In "Berberian Sound Studio," Peter Strickland spins anti-mimesis philosophy into the terrifying impetus for a modern giallo, Italy's expressive genre of crime and mystery. It's 1976 and English sound engineer Gilderoy (Toby Jones) has been recruited by the titular studio to mix the latest film from renowned giallo director Santini (Antonion Mancino). The down-on-his-luck aural artisan has never worked on a horror film but needs the money — he flies to Italy and begins work on "The Equestrian Vortex" without hesitation. Immersed in the disturbing imagery of the film and stretched thin by the messy inner-workings of his new workplace, Gilderoy finds his psyche slowly deteriorating. He's stuck in his own shadowy, atmospheric hell.

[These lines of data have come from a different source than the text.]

Relaxed structures from a DFT study of interstitial H near the interface of amorphous HfO2 on monolayer MoS2

They can include metastable forms and reference structures, such as a clean host or a free molecule. Learned potentials proposed many of the starting structures, and made any amorphous part.

A periodic cell (H9Hf46Mo16O96S32, charge +1), relaxed in r2SCAN+rVV10:
199
Lattice="12.6898 0 0 0 10.9897 0 0 0 19.6023" pbc="T T T"
S 1.331 1.431 1.521
S 4.482 1.44 1.524
S 7.655 1.435 1.493
S 10.854 1.444 1.524
S 2.906 4.174 1.545
S 6.068 4.173 1.511
S 9.266 4.161 1.508
S 12.442 4.165 1.509
S 1.338 6.922 1.497
S 4.474 6.942 1.537
S 7.655 6.925 1.484
S 10.849 6.91 1.466
S 2.926 9.69 1.508
S 6.071 9.69 1.529
S 9.259 9.705 1.493
S 12.453 9.686 1.47
Mo 9.25 6.012 3.033
Mo 12.435 6.011 3.046
Mo 1.334 8.756 3.045
Mo 7.664 8.757 3.042
Mo 10.861 8.752 3.01
Mo 2.907 0.518 3.086
Mo 6.078 0.524 3.075
Mo 9.246 0.529 3.054
Mo 12.431 0.503 3.065
Mo 1.323 3.257 3.093
Mo 4.497 3.263 3.09
Mo 7.666 3.266 3.054
Mo 10.85 3.273 3.081
Mo 2.909 6.012 3.084
Mo 6.081 6.014 3.06
Mo 4.497 8.768 3.083
S 1.299 1.41 4.627
S 4.498 1.43 4.645
S 7.663 1.443 4.623
S 10.821 1.423 4.627
S 6.095 4.19 4.623
S 9.248 4.197 4.616
S 12.428 4.205 4.63
S 1.321 6.933 4.62
S 4.507 6.929 4.633
S 7.675 6.933 4.599
S 10.828 6.93 4.569
S 9.27 9.648 4.555
S 12.435 9.642 4.581
S 2.902 9.667 4.633
S 6.098 9.675 4.635
S 2.918 4.184 4.654
H 9.013 10.142 6.666
H 11.257 7.424 6.897
O 2.564 1.992 7.132
H 8.988 3.429 7.17
O 11.886 10.699 7.249
O 12.063 2.599 7.311
O 12.111 7.5 7.345
H 6.297 5.425 7.407
O 9.143 10.807 7.354
Hf 10.705 1.225 7.535
O 6.689 6.303 7.553
O 3.636 6.634 7.643
O 1.587 4.806 7.682
O 5.321 3.872 7.808
O 4.309 9.794 7.81
O 8.926 2.832 7.936
O 1.895 9.792 7.939
Hf 1.124 2.825 8.167
Hf 3.122 0.497 8.304
O 5.174 1.084 8.265
Hf 3.621 4.761 8.313
O 10.991 4.98 8.378
Hf 12.64 9.305 8.359
Hf 0.048 5.857 8.549
O 7.569 8.97 8.484
Hf 3.233 8.24 8.621
Hf 6.588 2.586 8.664
Hf 5.981 10.198 8.851
O 1.264 7.537 9.037
O 7.495 0.665 9.259
O 1.059 1.163 9.257
Hf 7.187 7.033 9.263
O 10.464 0.743 9.437
O 9.104 6.442 9.424
O 10.705 8.849 9.391
Hf 9.098 10.069 9.396
O 2.915 3.225 9.567
O 7.449 4.425 9.573
Hf 9.556 4.423 9.643
O 5.294 8.095 9.569
H 12.237 3.538 9.911
O 0.41 4.088 9.859
O 3.74 5.517 10.202
O 3.155 0.178 10.312
O 0.405 9.752 10.302
O 5.937 2.536 10.527
O 12.231 6.53 10.459
O 11.079 3.217 10.636
O 3.039 8.291 10.736
O 5.767 10.572 10.782
Hf 10.209 7.377 10.934
O 8.447 8.547 10.855
O 8.547 2.659 11.01
O 6.489 6.229 11.116
Hf 1.155 0.54 11.152
Hf 0.864 8.009 11.151
Hf 10.284 1.543 11.342
Hf 4.616 6.998 11.292
O 8.873 10.933 11.318
Hf 7.087 1.055 11.431
O 10.237 5.378 11.401
Hf 3.003 3.926 11.484
Hf 6.843 4.156 11.581
Hf 12.165 4.756 11.82
Hf 4.018 10.198 11.868
O 1.513 5.298 11.95
O 1.822 2.263 12.109
O 11.639 8.274 12.122
O 12.042 0.764 12.185
O 4.909 4.191 12.328
O 2.018 10.194 12.441
O 5.21 8.611 12.496
Hf 8.26 9.287 12.775
O 8.21 4.659 13.043
O 9.282 7.391 12.995
O 1.497 7.825 13.005
O 4.519 0.628 13.062
O 6.869 2.413 13.052
O 3.758 6.528 13.114
O 7.12 10.86 13.177
O 9.805 1.675 13.315
O 12.287 3.521 13.403
O 9.961 9.821 13.527
O 12.158 6.084 13.577
O 2.814 3.987 13.71
Hf 1.837 6.041 13.982
Hf 11.198 0.348 14.146
Hf 11.047 7.938 14.067
Hf 1.346 2.556 14.158
O 6.03 5.936 14.19
Hf 8.535 2.998 14.308
Hf 5.031 7.726 14.337
Hf 8.061 6.273 14.397
O 7.186 8.301 14.392
Hf 1.603 9.417 14.362
Hf 5.903 0.865 14.463
Hf 4.673 4.432 14.479
O 12.26 9.569 14.547
O 1.717 0.506 14.655
O 3.555 9.077 14.821
O 10.003 6.14 15.126
O 4.802 2.47 15.165
Hf 11.568 4.749 15.199
O 0.947 4.547 15.313
O 12.46 1.729 15.362
O 1.371 7.497 15.351
O 10.192 3.245 15.488
O 7.806 4.512 15.515
O 3.464 5.827 15.463
O 7.527 1.764 15.554
O 5.706 10.277 15.666
O 10.201 0.512 15.816
O 9.939 8.687 15.865
O 2.271 2.562 16.109
O 11.995 6.547 16.362
O 5.246 7.779 16.36
O 7.862 6.914 16.472
O 5.296 4.489 16.608
Hf 7.085 8.874 16.596
O 1.641 9.642 16.622
Hf 1.28 0.685 16.716
Hf 3.898 9.49 16.84
Hf 11.234 2.064 17.056
Hf 4.237 2.421 17.121
Hf 10.179 7.09 17.102
O 11.846 4.076 17.169
Hf 0.833 7.709 17.23
O 8.087 10.507 17.15
O 3.34 0.499 17.303
Hf 1.239 3.96 17.29
Hf 7.211 5.055 17.34
O 12.081 0.094 17.42
Hf 3.814 5.975 17.447
Hf 10.265 10.162 17.359
Hf 7.75 1.528 17.528
O 1.631 5.905 17.828
O 3.065 7.895 17.791
O 5.804 1.536 17.94
O 11.617 8.43 17.924
O 0.55 2.19 18.009
O 3.255 3.979 18.046
O 7.835 3.416 18.144
O 5.652 9.414 18.137
O 9.754 1.241 18.2
O 9.183 5.637 18.217
O 8.961 8.488 18.242
O 5.679 6.085 18.509
H 5.838 10.278 18.536
H 9.558 4.86 18.649
H 5.839 6.877 19.038
H 8.838 8.312 19.181

A periodic cell (H9Hf46Mo16O96S32, net moment 1 μB), relaxed in r2SCAN+rVV10:
199
Lattice="12.6898 0 0 0 10.9897 0 0 0 19.6023" pbc="T T T"
S 1.332 1.447 1.527
S 4.484 1.458 1.525
S 7.656 1.451 1.495
S 10.858 1.459 1.537
S 2.908 4.189 1.547
S 6.072 4.187 1.515
S 9.272 4.173 1.516
S 12.445 4.177 1.515
S 1.34 6.938 1.496
S 7.66 6.939 1.485
S 10.853 6.92 1.47
S 4.477 6.962 1.536
S 2.929 9.709 1.507
S 6.074 9.712 1.529
S 9.265 9.718 1.496
S 12.458 9.702 1.47
Mo 9.251 6.021 3.034
Mo 12.441 6.024 3.045
Mo 1.338 8.771 3.041
Mo 7.66 8.771 3.038
Mo 10.872 8.764 3.007
Mo 2.909 0.537 3.084
Mo 6.078 0.541 3.074
Mo 9.242 0.544 3.056
Mo 12.436 0.511 3.067
Mo 1.328 3.273 3.095
Mo 4.497 3.281 3.088
Mo 7.668 3.282 3.056
Mo 10.85 3.289 3.088
Mo 2.912 6.027 3.079
Mo 6.081 6.03 3.056
Mo 4.501 8.788 3.078
S 9.273 9.657 4.545
S 1.303 1.425 4.622
S 4.501 1.447 4.639
S 10.82 1.434 4.631
S 7.663 1.459 4.621
S 6.097 4.208 4.618
S 9.248 4.211 4.618
S 12.434 4.221 4.629
S 1.328 6.948 4.612
S 4.51 6.948 4.622
S 7.676 6.949 4.591
S 10.833 6.944 4.564
S 2.907 9.684 4.625
S 6.101 9.692 4.628
S 12.442 9.652 4.576
S 2.924 4.203 4.651
H 9.004 10.143 6.643
H 11.352 7.42 6.776
O 2.574 1.998 7.151
H 8.966 3.422 7.156
O 12.054 2.603 7.345
O 12.138 7.499 7.337
O 11.896 10.707 7.265
H 6.296 5.424 7.382
O 9.146 10.784 7.353
Hf 10.697 1.224 7.503
O 6.68 6.297 7.565
O 1.585 4.801 7.694
O 3.639 6.625 7.657
O 5.32 3.862 7.817
O 4.31 9.785 7.819
O 8.912 2.837 7.934
O 1.897 9.784 7.949
Hf 1.124 2.821 8.173
Hf 3.124 0.491 8.304
O 5.174 1.076 8.273
Hf 3.62 4.751 8.311
O 10.99 4.977 8.386
Hf 12.641 9.301 8.354
Hf 0.046 5.856 8.544
O 7.567 8.96 8.491
Hf 3.233 8.233 8.625
Hf 6.589 2.579 8.66
Hf 5.982 10.191 8.85
O 1.267 7.527 9.051
O 7.494 0.656 9.258
O 1.068 1.157 9.263
Hf 7.186 7.024 9.267
O 10.446 0.749 9.421
O 9.102 6.435 9.427
O 10.709 8.843 9.395
Hf 9.101 10.063 9.386
O 2.914 3.223 9.578
O 7.447 4.421 9.58
Hf 9.555 4.415 9.641
O 5.294 8.087 9.576
H 12.236 3.535 9.909
O 0.409 4.083 9.867
O 3.742 5.511 10.205
O 3.159 0.172 10.315
O 0.407 9.746 10.303
O 5.94 2.527 10.528
O 12.228 6.525 10.459
O 11.075 3.214 10.641
O 3.041 8.287 10.743
O 5.77 10.562 10.784
Hf 10.208 7.372 10.932
O 8.448 8.539 10.858
O 8.546 2.65 11.007
O 6.49 6.222 11.124
Hf 1.159 0.532 11.153
Hf 0.862 8.003 11.152
Hf 10.284 1.532 11.33
Hf 4.617 6.989 11.295
O 8.873 10.923 11.315
Hf 7.09 1.046 11.43
O 10.236 5.373 11.403
Hf 3.002 3.925 11.488
Hf 6.843 4.147 11.583
Hf 12.162 4.752 11.819
Hf 4.02 10.189 11.869
O 1.511 5.295 11.954
O 1.824 2.256 12.113
O 11.639 8.267 12.123
O 12.041 0.757 12.177
O 4.909 4.18 12.33
O 2.02 10.187 12.444
O 5.212 8.604 12.499
Hf 8.258 9.277 12.775
O 8.211 4.649 13.043
O 9.282 7.383 12.998
O 1.497 7.819 13.007
O 4.521 0.615 13.068
O 6.871 2.402 13.052
O 3.757 6.52 13.115
O 7.122 10.853 13.178
O 9.804 1.669 13.307
O 12.289 3.517 13.403
O 9.959 9.814 13.524
O 12.158 6.08 13.583
O 2.812 3.983 13.714
Hf 1.834 6.036 13.987
Hf 11.195 0.344 14.142
Hf 11.044 7.932 14.07
Hf 1.345 2.551 14.16
O 6.03 5.928 14.186
Hf 8.534 2.987 14.311
Hf 5.032 7.718 14.341
Hf 8.062 6.264 14.399
O 7.186 8.29 14.393
Hf 1.602 9.409 14.365
Hf 5.906 0.854 14.469
Hf 4.672 4.428 14.484
O 12.259 9.566 14.54
O 1.717 0.499 14.654
O 3.552 9.065 14.825
O 10.005 6.133 15.128
O 4.799 2.46 15.161
Hf 11.567 4.742 15.205
O 0.947 4.541 15.316
O 12.458 1.722 15.357
O 1.357 7.491 15.354
O 10.193 3.236 15.484
O 7.804 4.503 15.513
O 3.464 5.826 15.464
O 7.527 1.754 15.559
O 5.702 10.263 15.666
O 10.2 0.502 15.809
O 9.945 8.675 15.861
O 2.267 2.555 16.107
O 11.994 6.529 16.381
O 5.245 7.767 16.36
O 7.865 6.902 16.471
O 5.297 4.484 16.596
Hf 7.083 8.857 16.611
O 1.639 9.635 16.621
Hf 1.278 0.678 16.715
Hf 3.899 9.483 16.844
Hf 11.233 2.053 17.057
Hf 4.235 2.415 17.119
Hf 10.179 7.084 17.111
O 8.086 10.496 17.133
O 11.845 4.062 17.167
Hf 0.832 7.701 17.239
O 3.339 0.492 17.295
Hf 1.238 3.952 17.296
Hf 7.216 5.043 17.345
O 12.081 0.085 17.409
Hf 10.263 10.155 17.36
Hf 7.745 1.512 17.539
Hf 3.815 5.969 17.454
O 1.633 5.896 17.825
O 3.06 7.887 17.783
O 5.799 1.532 17.93
O 11.614 8.429 17.918
O 0.547 2.178 18.003
O 3.254 3.973 18.036
O 7.845 3.401 18.13
O 5.649 9.391 18.137
O 9.755 1.221 18.19
O 9.179 5.627 18.212
O 8.955 8.485 18.237
O 5.68 6.053 18.502
H 5.835 10.22 18.6
H 9.544 4.886 18.712
H 5.831 6.742 19.161
H 8.835 8.344 19.183

A periodic cell (H9Hf46Mo16O96S32, charge -1), relaxed in r2SCAN+rVV10:
199
Lattice="12.6898 0 0 0 10.9897 0 0 0 19.6023" pbc="T T T"
S 7.573 1.41 1.377
S 1.297 1.385 1.544
S 4.453 1.401 1.548
S 6.047 4.128 1.529
S 9.241 4.099 1.537
S 12.392 4.1 1.544
S 10.824 6.846 1.484
S 1.302 6.874 1.529
S 4.447 6.913 1.544
S 7.643 6.898 1.492
S 2.898 9.647 1.534
S 12.448 9.628 1.516
S 6.058 9.67 1.547
S 9.276 9.701 1.549
S 10.797 1.347 1.61
S 2.864 4.13 1.562
Mo 10.895 8.661 3.05
Mo 12.454 0.422 3.108
Mo 2.87 0.479 3.109
Mo 6.101 0.535 3.093
Mo 9.015 0.601 3.09
Mo 7.624 3.147 3.073
Mo 1.288 3.209 3.122
Mo 4.461 3.231 3.099
Mo 10.814 3.209 3.125
Mo 2.885 5.968 3.098
Mo 6.062 5.99 3.062
Mo 9.215 5.971 3.055
Mo 12.395 5.95 3.079
Mo 1.32 8.703 3.087
Mo 4.473 8.741 3.096
Mo 7.65 8.724 3.052
S 9.257 9.648 4.538
S 9.199 4.142 4.644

The joy of "Berberian Sound Studio" is in its relentless accuracy to the role of a sound mixer. It's post-production pornography. The lavish production design fills the studio with analog relics, which Strickland fetishizes in close-ups that emphasize process. Feed the magnetic tape, configure the microphones, slowly slide the volume controls up the mixing board — capturing perfect sound is Gilderoy's safe haven and thanks to stark lighting and slow camera movement, we feel why. There's also a gratuitous amount of foley — the creation of cinematic sound effects using exaggerated techniques. We hear that "The Equestrian Vortex" is full of priests gouging witches through their tender flesh, so in turn, "Berbarian Sound Studio" is full of knives slicing through the pulp of a watermelon. Icky, beautiful, and sonically startling.
Like the giallo films it pays tribute to, "Berberian Sound Studio" is more of a sensory experience than a dramatic one. Jones is perfect casting for the schlubby technician. Like Suzy Bannion in "Suspiria," Gilderoy is a fish out of water tortured by his surroundings. With a cockeye and bumbling demeanor, Jones subtly elevates the reactive role, finding comedy and terror in Gilderoy's outsider perspective. Strickland surrounds his lead with the Italian equivalent of a Woody Allen ensemble. Good fun without too much to say or do.
"Berberian Sound Studio" unspools like a improperly loaded reel of tape. It cranks along smoother and composed, building tension as Gilderoy is tormented by the caustic attitudes of his coworkers and the accompanying bloody imagery of their film. As the gears turn, the film intentionally goes off the rails. Strickland favors psychedelia as Gilderoy's nightmares manifest themselves. It's mesmerizing, yet without fleshed out characters and an immediate danger, the images stand alone and incomplete. "Berberian Sound Studio" is sharp stab at exploring anti-mimesis, but for Gilderoy's life to truly imitate art, it needed to go deeper than just sounds and pictures.